But that wasn't the choice I was given.
So here we are.

And I love it.
I am accepting the changes and embracing the opportunity. So are our writers.

Debbie from Missives from Suburbia offers a glimpse into the reality that is online dating and how being open to opportunities, no matter how unlikely they may first appear, can be the gateway to unexpected blessings.

John from altjiranga mitjina writes about an opportunity that he did embrace but that managed to slip away anyway.

Karen Rayne from Adolescent Sexuality finds herself given an opportunity that she didn't even realize she was looking for, but a valuable one worth exploring, nonetheless.

As our Featured Post and Blog of the Week, Amie from MammaLoves... sums up my feelings about opportunity precisely, with a bit of speculation about the paths opportunity leads us down... as well as those paths not taken.

Finally, I am seizing the opportunity myself to share with you a guest post I originally published as a spur-of-the-moment guest blogger on Queen of Spain.
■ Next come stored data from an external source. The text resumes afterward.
Simulation summary

| crystal | symmetry | case | functional | remark | result | experimental value |
|---|---|---|---|---|---|---|
| cubic TiCu7 | Fm-3m, #225 | - | DFT-PBEsol | - | volume 12.0 Å³/atom | - |
| ZrTaSi2Te2 | Imma | - | HSE06+D3(BJ) | - | average DOS within approximately ±0.4 eV of the Fermi level 0.261 states/eV per atom; G_VRH 58.18 GPa; Hill-averaged Young's modulus 140.3 GPa; highest Gamma-point phonon wavenumber of the calculated cell 422.3 cm-1; enthalpy of mixing ΔH_mix from the P4/nmm end members TaSiTe and ZrSiTe 16.92 meV per atom; Poisson's ratio (Voigt–Reuss–Hill average) 0.206 | - |
| rhombohedral GaPbS | R-3m, #166 | - | rev-vdW-DF2 | - | ΔE_f -0.35 eV per atom | - |
| hexagonal potassium antimonide | - | - | DFT-r2SCAN | - | calculated lowest direct bandgap 0.823 eV | band gap = 1.1 eV (hexagonal, Na3As type, n-type) |
| tetragonal Mg4Mn4SiGe3 | I4mm, #107 | - | DFT-PBEsol | - | volume 15.6 Å³/atom | - |
| cubic Ru3Rh | Pm-3m, #221 | - | PET-OMAD-S (machine-learned potential) | - | ΔE_f 0.10 eV per atom | - |
| tetragonal AgCu5 | P4/mmm, #123 | - | DFT-r2SCAN | - | ΔE_f 0.06 eV per atom | - |
| tetragonal YIn2GaN4 | P-42m, #111 | constrained to the YScIn2N4 lattice | DFT-r2SCAN | doubtful: two programs disagree under PBEsol | average electronic part of the relative permittivity 7.175; static refractive index n(0) averaged over directions 2.679 | - |
| cubic BeCd3S4 | P-43m, #215 | - | DFT-r2SCAN | without LO-TO splitting | highest optical phonon frequency at Γ 454 cm-1 | - |
| monoclinic molybdenum diarsenide | C2/m, #12 | uniaxial [001] strain of +4.5% | DFT-r2SCAN | without LO-TO splitting | highest optical phonon frequency at Γ 298 cm-1 | - |
| tetragonal NiAu | P4/nmm, #129 | - | DFT (LDA) | - | magnetic moment 0.23 μ_B/atom | - |
| trigonal InAl3As2P2 | P3m1, #156 | - | DFT-HSE06 | without LO-TO splitting | highest optical phonon frequency at Γ 454 cm-1 | - |
| rhombohedral AlYO3 | R-3, #148 | - | WC | - | hole eff. mass (directional harmonic avg.) 1.664 m0 | - |
| orthorhombic HfZrSi | Ima2, #46 | - | DFT (LDA) | - | average DOS within approximately ±0.2 eV of the Fermi level 0.463 states/eV per atom | - |
| monoclinic BiSbSe3 | P2_1/m, #11 | - | DFT (LDA) | - | ΔE_f -0.22 eV per atom | - |
| ZnTl2Se4 | I-4 | - | r2SCAN+D3(BJ) | - | electron band mass 0.08 m0 | - |
| tetragonal Ti4Pt4SnSi3 | I-42m, #121 | - | DFT-PBEsol | without LO-TO splitting | highest optical phonon frequency at Γ 358 cm-1 | - |
| monoclinic gallium(III) oxide | - | (010) plane strained biaxially by +3% | vdW-DF3-opt1 | - | elastic strain energy 18.40 meV per atom; mean in-plane stress (negative in compression) 9.613 GPa | - |
| orthorhombic BaSrZr2O6 | Imm2, #44 | - | SevenNet-l3i5+D3(BJ) (machine-learned potential) | - | volume 14.6 Å³/atom | - |
| monoclinic LiAs3O8 | C2/m, #12 | - | DFT-PBEsol | doubtful: two programs disagree under PBEsol | volume 12.2 Å³/atom | - |
| theta-manganese mononitride | - | (001) plane strained biaxially by +1.6% | DFT-r2SCAN | - | volume 9.4 Å³/atom | - |
| Y2LiSi2 | P4/mbm | - | PET-OMAD-S (machine-learned potential) | - | volume 20.8 Å³/atom | - |
| tetragonal Ta3Cr | P4/mmm, #123 | (100) plane strained biaxially by -2% | PET-OMat-S (machine-learned potential) | - | frequency of the lowest Γ-point optical mode (negative values denote imaginary frequencies) 90.66 cm-1 | - |
| monoclinic Mg3Zn3S2Te3Se | Cm, #8 | - | DFT-r2SCAN | - | hole eff. mass (directional harmonic avg.) 0.526 m0; highest Gamma-point phonon wavenumber of the calculated cell 330.1 cm-1; enthalpy of mixing ΔH_mix from the Cm end members Mg3Zn3S2Te4 and Mg3Zn3S2Se4 17.29 meV per atom | - |
| orthorhombic Sr2Al3Ge | Pmm2, #25 | - | AM05 | - | ΔE_f -0.30 eV per atom | - |
| bct indium | - | uniaxial [001] strain of +1% | DFT (LDA) | - | basal-plane ρλ 7.725 10⁻¹⁶ Ω m²; ρλ product along [001] 7.329 10⁻¹⁶ Ω m² | - |
| tetragonal magnesium telluride | P4_2/mnm, #136 | pressure: 0.5 GPa | evGW@r2SCAN | - | calculated band gap E_g 4.46 eV | MgTe (phase not stated) at ambient pressure: band gap = 3.49 eV |
| triclinic Rb2SeSO5 | P1, #1 | - | DFT (LDA) | doubtful | electron band mass 3.33 m0 | - |
| rhombohedral Ta2RuAl3 | R-3m, #166 | - | DFT-r2SCAN | - | average DOS within approximately ±0.2 eV of the Fermi level 0.694 states/eV per atom; directionally averaged bare plasma frequency 4.143 eV; in-plane Drude plasma frequency 4.364 eV; c-axis unscreened plasma energy 3.661 eV; orientationally averaged ρλ figure of merit 12.10 10⁻¹⁶ Ω m²; basal-plane ρλ 10.75 10⁻¹⁶ Ω m² | - |
| monoclinic InAl2As2Sb | Pm, #6 | - | SOGGA11 | - | volume 26.5 Å³/atom | - |
| In4NP2As | R3m | at 2 GPa | DFT-PBEsol | - | average DOS within approximately ±0.2 eV of the Fermi level 0.083 states/eV per atom | - |
| orthorhombic V2TaMoSi4 | Pmm2, #25 | - | TPSS | - | calculated band gap E_g 0.00 eV | - |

The Queen of Spain is a rock-solid blogger in Southern California... yeah, that Southern California. The one in the news all the time right now. The one on fire.

Along with hundreds of other families, the Queen of Spain recently had to evacuate her home. As I write this, her home has remained mostly unscathed, however hundreds of other families have not been so lucky.

This is our opportunity. It is our chance to lend a hand to those in need.

Below are a handful of links to relief agencies benefiting families that are suffering due to the fires in Southern California, courtesy of the Queen of Spain.

Additionally, I am linking to the American Red Cross, an organization my family accepted help from after Hurricane Katrina and to whom I will be eternally grateful. I saw firsthand how they use their funds. It was astonishingly comforting and effective.

Visit the links. See if there is anything you can do. You would be amazed at how far just a little help can go to comfort families who have lost everything. It is a wonderful opportunity to step up.

In the meantime, join in the conversation. Read this week's submissions, visit the author's blogs, then join in the discussion. Post on your own blog about this week's theme, send me the link, and we will feature it in the "Joining In..." feature at the bottom of the page. Be sure to check back often to see who has joined in. Opportunities abound this week, however...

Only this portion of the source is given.